Recognizing Foreign Language Fluency

24.08.21 06:04 PM
What does it mean to be fluent in a language? 
What are the signs that your child is reaching fluency in Chinese?
boy looks nervous to use Chinese skills with parent

What is fluency anyway?

According to the Cambridge Dictionary, fluency is “the ability to speak or write a language easily, well, and quickly”. This definition is probably what you think of when someone says they are fluent in a language. However, when your child learns a language from Key Babel Institute, there are more specific ways to describe fluency. Language learning is like developing a muscle in your mind--it happens slowly, over time, with consistent work. Sometimes we expect to see learners speaking perfect Chinese instantly--but real language fluency takes time and patience to develop. There are some things that you can look for to ensure your child is on the right track during their beginner days. Knowing how to recognize these different signs of developing fluency can help you understand and appreciate what your child is learning with Key Babel, even if you don’t speak Chinese yourself. 

Types of Fluency

The four types of fluency are reading, oral, oral-reading, and written. You can spot them at work in your language learners in the following ways:
  • Reading fluency is the ability to read in a foreign language and understand what is being read easily. If your child can read Chinese characters like like 一(one) , 不(no/not) and 还 (still/also), they’re on the way to developing reading fluency. You can also see reading fluency beginning to form in your language learner when they read short sentences from their Key Babel worksheets and correct their own mistakes when reading. 
  • Oral fluency is the ability to speak easily and understandably, and to respond well when others speak. Your child will show they are beginning to develop oral fluency by responding to the teacher’s Chinese questions during class time, asking questions, and experimenting with new words and sounds in Chinese. You can help with this skill by asking your child to tell you new words they learned in class. See if they can teach you the pronunciation tricks they’ve learned! 
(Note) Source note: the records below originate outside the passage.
Estimates, from a fitted model

Table. ML-estimated volume per atom [Å³ per atom].
Sr$_3$P$_3$F$_2$ | 21.5
Na$_2$Yb$_3$AgSe$_6$ | 24.2
CdPd$_3$S$_4$ | 18.10
Cs$_2$K$_3$Se$_7$Y$_3$ | 32.8
CoInO$_5$Sr$_2$ | 14.30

  • Oral-reading fluency is similar to oral fluency, but it includes the ability to read out loud at a natural speed and tone. You’ll see your child’s oral fluency begin to show  when they can read Chinese from picture books and their worksheets out loud smoothly, with natural intonation. They’ll sound native in no time!
  • Written fluency is the ability to write well and expressively  without using a dictionary very much. You’ll see your language learner demonstrate the early stages of writing fluency by practicing their Chinese characters in their workbook, or keeping notes in their Key Babel Chinese study planner.  Encourage your child to keep a Chinese journal and write about their daily thoughts in Chinese--it will help them develop great writing skills! 
While these four expressions of fluency are easy to spot if you know what to look for, it’s equally important to know what fluency is not
Fluency is not just: 
  • Reading really fast

  • Repeating things perfectly

  • Having perfect grammar 100% of the time

  • Never making mistakes

  • Impressing native speakers

  • Overnight language success

The most important thing to remember when supporting your young language learner and checking their progress is that fluency is a process, not a performance. Over time your child will improve their skills until they can demonstrate all four expressions of fluency effectively and communicate with Chinese native speakers easily.
You can do it! 
加油![ jiāyóu ㄐㄧㄚ ㄧㄡˊ  ]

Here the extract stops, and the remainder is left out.